**Text segment:**
May 19 Events in History

This article provides a detailed exploration of significant historical events that occurred on May 19th, arranged chronologically.

From the execution of Anne Boleyn in 1536 to the union of Prince Harry and Meghan Markle in 2018, this journey through time offers insights into the forces that have driven change across centuries.

May 19th – On this Day in History

1536 – Anne Boleyn, the second wife of King Henry VIII of England, is beheaded at the Tower of London on charges of treason, adultery, and incest

Anne Boleyn, the second wife of King Henry VIII of England, was executed on May 19, 1536. She was arrested on charges of treason, adultery, and incest, which were likely fabricated by her political enemies and possibly sanctioned by the King himself who was eager to remarry.

Also Read: May 18 Events in History

Anne was tried and found guilty, and her execution marked a pivotal moment in English history, leading to significant religious and political upheavals as Henry continued his pursuit of a male heir, which influenced the English Reformation and the subsequent establishment of the Church of England.

Mary Queen of Scots

1568 – Queen Elizabeth I of England orders the arrest of Mary, Queen of Scots

On May 19, 1568, Mary, Queen of Scots was arrested and imprisoned by Queen Elizabeth I of England.

This event escalated from Mary’s tumultuous reign in Scotland, which ended with her forced abdication and flight to England seeking Elizabeth’s protection.

Also Read: May 20th – On this Day in History

Instead of aid, she found imprisonment, as Elizabeth viewed her as a political threat and a rallying point for Catholic opposition.

**Problem to solve:**
Decide whether each of these statements agrees with the article on May 19 events, answering yes or no and quoting the words that settle it.
1. Anne Boleyn was put to death at the Tower of London.
2. Mary, Queen of Scots received aid from Elizabeth after her flight to England.
3. The article arranges its events in chronological order.

**Data extracts:**
Calculated properties

trigonal CdMgSSe (space group P3m1); GGA-PBEsol; formation energy from the elements: -0.95 eV atom⁻¹
hexagonal Ti2CSb (space group P6_3/mmc); HSE; formation energy from the elements: -0.80 eV atom⁻¹
Ti2V4CN5 (space group P3m1); GGA-PBEsol; formation energy from the elements: -1.20 eV atom⁻¹
rhombohedral NaBiHf2O6 (space group R3); LDA (remark: doubtful: it includes the strain energy of another functional's geometry); formation energy from the elements: -3.05 eV atom⁻¹
orthorhombic Ga2In3As3Sb2 (space group Imm2); r2SCAN+D4; formation energy from the elements: -0.28 eV atom⁻¹
tetragonal HfTiNb2Ge2 (space group I4mm); OFR2 (remark: doubtful: it includes the strain energy of another functional's geometry); formation energy from the elements: -0.59 eV atom⁻¹
rhombohedral Na2LiAc3Sb3H3 (space group R32); r²SCAN; formation energy from the elements: -0.91 eV atom⁻¹
tetragonal Mn5Al (space group P4/mmm); LAK (remark: doubtful: it includes the strain energy of another functional's geometry); formation energy from the elements: 0.19 eV atom⁻¹
tetragonal Ba2InO3Cl (space group P4/nmm); r2SCAN+D3(BJ); formation energy from the elements: -2.65 eV atom⁻¹
orthorhombic Ti3Mo (space group Immm); PET-MAD-S 1.6 (machine-learned potential); formation energy from the elements: -0.10 eV atom⁻¹
tetragonal ZrNb2N (space group P4/nmm); r²SCAN; formation energy from the elements: -0.93 eV atom⁻¹
SrMgBr2 (space group R-3m); GGA-PBEsol; formation energy from the elements: -1.35 eV atom⁻¹
monoclinic BaSr2CaSe4 (space group P2/m); HSE (remark: doubtful: it includes the strain energy of another functional's geometry); formation energy from the elements: -2.23 eV atom⁻¹
orthorhombic Sr4SbCl5 (space group Immm); PET-OMat-S (machine-learned potential); formation energy from the elements: -2.24 eV atom⁻¹
tetragonal La3Sn (space group I4/mmm); BEEF-vdW; formation energy from the elements: -0.44 eV atom⁻¹
hexagonal SrHfAu2Ga2 (space group P-6m2); PET-OMat-S (machine-learned potential); formation energy from the elements: -0.62 eV atom⁻¹
rhombohedral Al7P4Sb3 (space group R3m); SevenNet-0 (machine-learned potential); formation energy from the elements: -0.38 eV atom⁻¹
tetragonal RbK4CuO2Te (space group P4/mmm); r²SCAN; formation energy from the elements: -1.22 eV atom⁻¹
tetragonal SrAg2Si2 (space group I4/mmm); PBEsol+D3 (remark: doubtful: it includes the strain energy of another functional's geometry); formation energy from the elements: -0.39 eV atom⁻¹
cubic V3W5 (space group Im-3m); HSE (remark: doubtful: it includes the strain energy of another functional's geometry); formation energy from the elements: -0.09 eV atom⁻¹
monoclinic AcAlTe2 (space group P2_1/m); GGA-PBEsol; formation energy from the elements: -1.01 eV atom⁻¹
hexagonal CaNi3Al2 (space group P6/mmm); r2SCAN+rVV10; formation energy from the elements: -0.45 eV atom⁻¹
NbZr3Ga2 (space group Fmm2); HSE (remark: doubtful: it includes the strain energy of another functional's geometry); formation energy from the elements: -0.49 eV atom⁻¹
TaNb3Mo3Al (space group R3); PET-OMAD-S (machine-learned potential); formation energy from the elements: -0.08 eV atom⁻¹
cubic GeTe; LDA; formation energy from the elements: -0.06 eV atom⁻¹ [experiment: GeTe (R3m): formation enthalpy = -32.64 kJ/mol, or -0.16912 eV/atom (298 K)]
Nb2TiMo (space group F-43m); RPA@r2SCAN; formation energy from the elements: 0.01 eV atom⁻¹
tetragonal BaPtSi3 (space group I4mm); GGA-PBEsol; formation energy from the elements: -0.71 eV atom⁻¹
trigonal CsRb2I3 (space group P-3m1); HSE; formation energy from the elements: -1.73 eV atom⁻¹
monoclinic SnFe2I6 (space group C2/m); r²SCAN (remark: doubtful: it includes the strain energy of another functional's geometry); formation energy from the elements: -0.53 eV atom⁻¹
orthorhombic K2TaNbO6 (space group Imm2); MACE-MPA-0 (machine-learned potential); formation energy from the elements: -2.71 eV atom⁻¹
cubic Ti3TaN (space group Pm-3m); LDA; formation energy from the elements: -0.99 eV atom⁻¹
hexagonal AgCN (space group P6mm); RPA@r2SCAN; formation energy from the elements: 0.49 eV atom⁻¹ [experiment: AgCN (R3m): formation enthalpy = 146 kJ/mol (298 K, tabulated standard enthalpy)]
First-principles data

At the MS-PBEl level, monoclinic Bi2InSe4Cl (#12) (remark: doubtful: it includes the strain energy of another functional's geometry) shows an enthalpy of formation of -0.42 eV/atom.
At the r2SCAN+D4+SOC level, monoclinic Ca2Cu2Ga (#12) shows a volume of 20.2 Å³ per atom.
At the r2SCAN+D3(BJ) level, rhombohedral KMg4As3 (#166) shows a volume of 24.5 Å³ per atom.
At the r2SCAN meta-GGA level, monoclinic Li2ZnBrCl3 (#8) shows a calculated density of 2.636 g/cm^3, a mean nearest-neighbour distance of 2.326 Å, a lattice constant a of 7.876 Å, a b lattice parameter of 8.043 Å, a cell parameter along the c axis of 5.281 Å and a conventional-cell β of 90.92 degrees.
According to N12, monoclinic RbIBr (#12) has an orientationally averaged electronic relative permittivity εr,∞ of 3.355 and a directionally averaged long-wavelength refractive index of 1.832.
According to r2SCAN meta-GGA, rhombohedral Hf2Co3Al (#166) has a lowest Γ-point phonon frequency excluding acoustic modes (imaginary reported as negative) of 88.62 1/cm.
According to r2SCAN meta-GGA, tetragonal ordered Mg3Ga0.5Al0.5 (#123) has an enthalpy of formation of -0.03 eV/atom.
According to GGA-PBEsol, monoclinic Ca2MgSe3 (#9) has a volume of 31.4 Å³ per atom.
At the r2SCAN meta-GGA level, tetragonal thallium indium ditelluride (#140) (P = 1.5 GPa) shows a theoretical direct gap Eg,dir of 0.907 eV.
At the r2SCAN meta-GGA level, rhombohedral ordered Hf0.25Ti0.75S2 (#166) shows an enthalpy of formation of -1.57 eV/atom.
According to GGA-PBEsol, orthorhombic yttrium(III) selenide (Y2Se3) (#70) (remark: without LO-TO splitting) has a maximum zone-center phonon frequency (no LO-TO splitting) of 226 1/cm.
According to PBEsol+D3(BJ), Ge3Si2C (I-4m2) (-0.5% biaxial strain in the (001) plane) has a near-Fermi-level density of states (DOS, window half-width ≈ 0.2 eV) of 0.049 states/eV per atom.
At the WC level, tetragonal YCu3Ge (#99) (keeping the YPt3Ge lattice) shows a near-Fermi-level density of states (DOS, window half-width ≈ 0.2 eV) of 0.619 states/eV per atom.
At the GGA-PBEsol level, orthorhombic lead chloride (P = 8 GPa) shows a volume of 21.7 Å³ per atom. Measurements on PbCl2 (Pnma) at ambient pressure find a volume of 25.91 Å³/atom (diffraction).
According to GGA-PBEsol, rhombohedral MgCd3SeTe3 (#160) has an enthalpy of formation of -0.56 eV/atom.
According to DD-r2SCANH, Na6OPo2 (P-3m1) has a theoretical bandgap energy of 2.10 eV.
According to mBEEF, LaAu5Zn (I-4m2) has an enthalpy of formation of -0.60 eV/atom.
According to SevenNet-0 (machine-learned potential), monoclinic LuInTa2O8 (#8) has an enthalpy of formation of -2.83 eV/atom.
According to GAM, Pb2SeTe (C2/m) has an enthalpy of formation of -0.37 eV/atom.
According to HSE06+D3, orthorhombic SbNS2Cl6 (#71) (P = 1.5 GPa) has a lattice constant a of 6.927 Å, a b lattice parameter of 7.790 Å, a cell parameter along the c axis of 9.053 Å, a calculated density of 2.805 g/cm^3, a mean nearest-neighbour distance of 2.099 Å and a shortest S–neighbor distance in the first coordination shell of 1.473 Å. Measurements on SbNS2Cl6 (Immm) find a = 7.07, b = 7.976, c = 9.299 Å (diffraction, on the paper's own axes).
At the HSE06 hybrid DFT level, orthorhombic MnCd3O4 (#47) (remark: doubtful) shows a theoretical bandgap energy of 0.40 eV.
According to GGA-PBEsol, CsRbSn2O3 (C2) has a K0 of 22 GPa.
According to AM05, cubic IrRhZnAl (#216) has a near-Fermi-level density of states (DOS, window half-width ≈ 0.2 eV) of 0.253 states/eV per atom and an avg. Fermi velocity vF of 9.016 10⁵ m/s.
According to r2SCAN meta-GGA, tetragonal CGe2Pb5 (#121) has a volume of 30.2 Å³ per atom.
According to mTASK, ZrPbO4 (Cmmm) has a me* of 0.30 mₑ.
According to AM05, Ag2ZnPbS4 (I-4) has an enthalpy of formation of -0.22 eV/atom.
According to MS-PBEl, Mg2CdS2Se (Cmc21) has a me* of 0.25 mₑ.
At the GGA-PBEsol level, cubic MnNi2Ga (#225) shows a magnetic moment per atom of 0.99 Bohr magnetons per atom. Measurements on it find a saturation moment per atom of 1.04 μB.
At the LMBJ level, B2CTe (I-42d) shows a me* of 0.28 mₑ.
According to GGA-PBEsol, Ge3Si7 (R3m) has a hole effective mass (harmonic mean over directions) of 0.178 mₑ, a GH of 58.78 GPa, a polycrystalline Young's modulus (Hill) of 143.7 GPa, an elastic stiffness constant C11 of 172.9 GPa and an elastic stiffness constant C12 of 48.30 GPa.
At the r2SCAN meta-GGA level, tetragonal ordered Hg0.75Zn0.25Te (#121) shows a lowest Γ-point phonon frequency excluding acoustic modes (imaginary reported as negative) of 20.29 1/cm.
At the GGA-PBEsol level, hexagonal Li2Be2PAs (#187) shows an elastic stiffness constant C13 of 14.36 GPa, an elastic stiffness constant C33 of 47.46 GPa, an elastic stiffness constant C44 of 23.80 GPa, a Poisson's ratio from the Hill-averaged bulk and shear moduli of 0.194, a longitudinal wave speed cL in a polycrystal of 6.454 km/s and a transverse acoustic velocity vT in polycrystalline form of 3.979 km/s.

**Solved exercise:**
1. Yes: "is beheaded at the Tower of London"
2. No: "Instead of aid, she found imprisonment"
3. Yes: "arranged chronologically"